4 thoughts on “Presbyterianism in the Old Testament Church | George Gillespie

  1. “It is probable that one cause, humanly speaking, why we find in the Sacred Books less information concerning the Christian ministry and the constitution of church governments than we otherwise might have found, is that these institutions had less of novelty than some would at first sight suppose, and that many portions of them did not wholly originate with the apostles. It appears highly probable—I might say, morally certain—that, wherever a Jewish synagogue existed, that was brought, the whole, or the chief part of it, to embrace the gospel, the apostles did not there so much form a Christian church (or congregation, ecclesia,), as make an existing congregation Christian, by introducing the Christian sacraments and worship, and establishing whatever regulations were requisite for the newly-adopted faith; leaving the machinery (if I may so speak) of government unchanged; the rulers of synagogues, elders and other officers (whether spiritual or ecclesiastical, or both) being already provided in the existing institutions. And it is likely that several of the earliest Christian churches did originate in this way; that is, that they were converted synagogues, which became Christian churches as soon as the members, or the main part of the members, acknowledged Jesus as the Messiah.

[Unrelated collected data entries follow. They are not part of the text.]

DFT results

Task: estimate the optB88-vdW result for a neutral Pd-on-Al antisite in Mg5PdAl [P4/mmm] (supercell of 56 atoms).
Answer: N(E) within ~0.4 eV of EF 0.338 states/eV per atom

Q: What does HISS give for a two-dimensional crystal of Hf2TiS5Se [Cm] (2 ML)?
A: The calculated minimum vertical band gap is 1.701 eV.

Task: estimate the r2SCAN result for a neutral C-site vacancy (next to 3 Mo and 3 Ta) in TaNbMo2C2 [P3m1] (pure-element reservoirs, 24-atom supercell).
Answer: energy of formation 2.63 eV

Q: What does rSCAN give for Cs2AgCoCl6 [P-3m1] (remark: doubtful: it includes the strain energy of another functional's geometry)?
A: The formation energy per atom is -1.40 eV per atom.

Task: estimate the r2SCAN result for Sc substituting for In in InSb [P3m1] (1 in 18).
Answer: calculated widest gap in the density of states around EF 0.317 eV and calculated HOMO-LUMO energy gap ΔEHL 0.317 eV
Experiment gives undoped InSb (zincblende, F-43m) a band gap of 0.17 eV (300 K).

Task: estimate the WC result for the (110) facet of Ag2MnCr2S6 [C2/m] (film 10.1 angstroms in thickness).
Answer: net spin moment 0.82 μB per atom

Q: What does mBEEF give for the (100) facet of YbCr2Si2 [I4/mmm] (film 3.7 angstroms in thickness)?
A: The N(E) within ~0.2 eV of EF is 0.628 states/eV per atom and the spin polarization near EF is -13.12 %.

Task: estimate the r2SCAN result for YbB12 [Fm-3m].
Answer: formation energy per atom -0.23 eV per atom

Q: What does r2SCAN give for ZrAuAl2 [P4/mmm]?
A: The N(E) within ~0.4 eV of EF is 0.378 states/eV per atom.

Q: What does r2SCAN give for a Zr dopant on a Ti site in TiNb2C2 [C2/c] (1 out of 6)?
A: The N(E) within ~0.4 eV of EF is 0.488 states/eV per atom.

Q: What does r2SCAN give for a two-dimensional crystal of Hf5S8Se2?
A: The valence band maximum below the vacuum level is 6.44 eV.

Q: What does r2SCAN give for a neutral Ir interstitial in Sc2Ir5P2 [P4/mmm] (pure-element reservoirs, 36-atom supercell) (remark: doubtful)?
A: The energy of formation is 4.13 eV.

Q: What does HSE06 give for MgAs3P [Pc]?
A: The calculated VBM–CBM gap is 0.73 eV.

Task: estimate the r2SCAN result for Cu2ZnTiS4 [Pmn21].
Answer: median energy of optical excitations 2.932 eV

Task: estimate the r2SCAN result for Pd3CuGa2 [Ibam].
Answer: lattice constant a 5.118 Å, unit-cell parameter b 13.15 Å, lattice parameter c 5.202 Å, calculated density 9.911 g/cc, mean nearest-neighbour (NN) spacing 2.494 Å and shortest interatomic distance 2.473 Å

Q: What does r2SCAN give for SnC6Si [I-4]?
A: The formation energy per atom is 0.74 eV per atom.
Calculations on SrMgAgSn2 (I-4m2) (uniaxial strain ∥ [001]: +3%) with DFT (PBEsol) (remark: without LO-TO splitting) yield a highest zone-center phonon of 230 cm⁻¹.
With DFT (PBEsol), we obtain for Sc2ZnGeN4 (I-4) a shear modulus (Hill average) of 52.57 GPa, a Young's modulus (Hill average) of 142.0 GPa, an elastic constant C11 of 204.2 GPa, an elastic constant C12 of 135.9 GPa and an elastic constant C13 of 140.1 GPa.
First-principles data

| crystal | space group | method | result |
|---|---|---|---|
| HfY₂Mg₃ | P4/mmm | r²SCAN | theoretical density 4.695 g/cm^3; mean NN distance 3.167 Å; a-axis length 3.633 Å; c-axis length 11.51 Å; mean distance d_avg of the 8 nearest atoms from the Hf site 3.059 Å |
| Ti3Ir2NiSi3 | P-62m | r²SCAN | theoretical density 8.952 g/cm^3; mean NN distance 2.509 Å; a-axis length 7.028 Å; c-axis length 2.910 Å; mean distance d_avg of the 2 nearest atoms from the Si site 2.457 Å |
| Sr3Ca3PbS8 | R-3m | r²SCAN | theoretical density 3.518 g/cm^3; mean NN distance 2.819 Å; a-axis length 8.211 Å; c-axis length 20.53 Å; mean distance d_avg of the 6 nearest atoms from the Pb site 2.714 Å |
| PtLaO₄ | P1̄ | PBEsol | theoretical density 7.812 g/cm^3; mean NN distance 1.847 Å; a-axis length 3.981 Å; b 4.112 Å; c-axis length 5.923 Å; mean distance d_avg of the 4 nearest atoms from the Pt site 1.942 Å |
| YSm₃O₄Br₄ | I4mm | PBEsol | theoretical density 6.272 g/cm^3; mean NN distance 2.544 Å; a-axis length 5.468 Å; c-axis length 16.35 Å; average bond length from Sm to its 4 closest atoms 2.273 Å; average bond length from Y to its 4 closest atoms 2.217 Å |
| Ag₂IrPd₅ | P2/m | r²SCAN | theoretical density 12.77 g/cm^3; mean NN distance 2.744 Å; a-axis length 4.812 Å; b 2.781 Å; c-axis length 9.272 Å; angle β between the conventional lattice vectors a and c 99.94 ° |
| MoHfS₂Te₂ | P3m1 | rVV10 | theoretical density 6.751 g/cm^3; mean NN distance 2.627 Å; a-axis length 3.561 Å; c-axis length 13.30 Å; mean distance d_avg of the 6 nearest atoms from the Mo site 2.642 Å |
| Al₂Na₂Po₃Te | Fmm2 | r²SCAN | theoretical density 5.671 g/cm^3; mean NN distance 2.899 Å; a-axis length 6.999 Å; b 11.98 Å; c-axis length 11.94 Å; average bond length from Po to its 2 closest atoms 2.743 Å |
| W₃V₂Ta₂ | R3̄m | r²SCAN | theoretical density 15.38 g/cm^3; mean NN distance 2.680 Å; a-axis length 4.464 Å; c-axis length 19.05 Å; mean distance d_avg of the 14 nearest atoms from the Ta site 2.915 Å |
| Al₄CuMo | I4/mmm | r²SCAN | theoretical density 4.229 g/cm^3; mean NN distance 2.581 Å; a-axis length 6.172 Å; c-axis length 5.512 Å; mean distance d_avg of the 10 nearest atoms from the Mo site 2.616 Å |
| Ga₂In₂N₃As | Pmm2 | r²SCAN | theoretical density 6.354 g/cm^3; mean NN distance 2.099 Å; a-axis length 3.479 Å; b 3.609 Å; c-axis length 10.12 Å; avg. 1NN shell distance (Ga site) 2.019 Å |
| SrPdCd | P-6m2 | r²SCAN | theoretical density 6.412 g/cm^3; mean NN distance 2.940 Å; a-axis length 4.680 Å; c-axis length 4.184 Å; mean distance d_avg of the 3 nearest atoms from the Cd site 2.702 Å |
| Al₂NbMo | P4/mmm | r²SCAN | theoretical density 6.338 g/cm^3; mean NN distance 2.754 Å; a-axis length 3.895 Å; c-axis length 4.193 Å; mean distance d_avg of the 12 nearest atoms from the Mo site 2.826 Å |
| ThK₂I₅Br | Cm | r²SCAN+D3(BJ) | theoretical density 4.000 g/cm^3; mean NN distance 3.078 Å; a-axis length 8.303 Å; b 14.68 Å; c-axis length 7.000 Å; angle β between the conventional lattice vectors a and c 94.09 ° |
| Ti₃W₆AlTa₂ | Imm2 | r²SCAN | theoretical density 13.87 g/cm^3; mean NN distance 2.686 Å; a-axis length 4.501 Å; b 9.627 Å; c-axis length 9.037 Å; average bond length from Ta to its 14 closest atoms 2.958 Å |
| CaNiGeSi2 | I4mm | r²SCAN | theoretical density 4.557 g/cm^3; mean NN distance 2.438 Å; a-axis length 4.106 Å; c-axis length 9.838 Å; mean distance d_avg of the 5 nearest atoms from the Ni site 2.288 Å |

    “The attempt to effect this conversion of a Jewish synagogue into a Christian church seems always to have been made, in the first instance, in every place where there was an opening for it. Even after the call of the idolatrous Gentiles, it appears plainly to have been the practice of the apostles Paul and Barnabas, when they came to any city where there was a synagogue, to go thither first and deliver their sacred message to the Jews and ‘devout Gentiles’; according to their own expression (Acts 13:17), ‘to the men of Israel and those that feared God;’ adding that ‘it was necessary that the Word of God should first be preached to them.’ And when they founded a church in any of those cities in which (and such were, probably, a very large majority) there was no Jewish synagogue that received the gospel, it is likely they would still conform, in a great measure, to the same model.”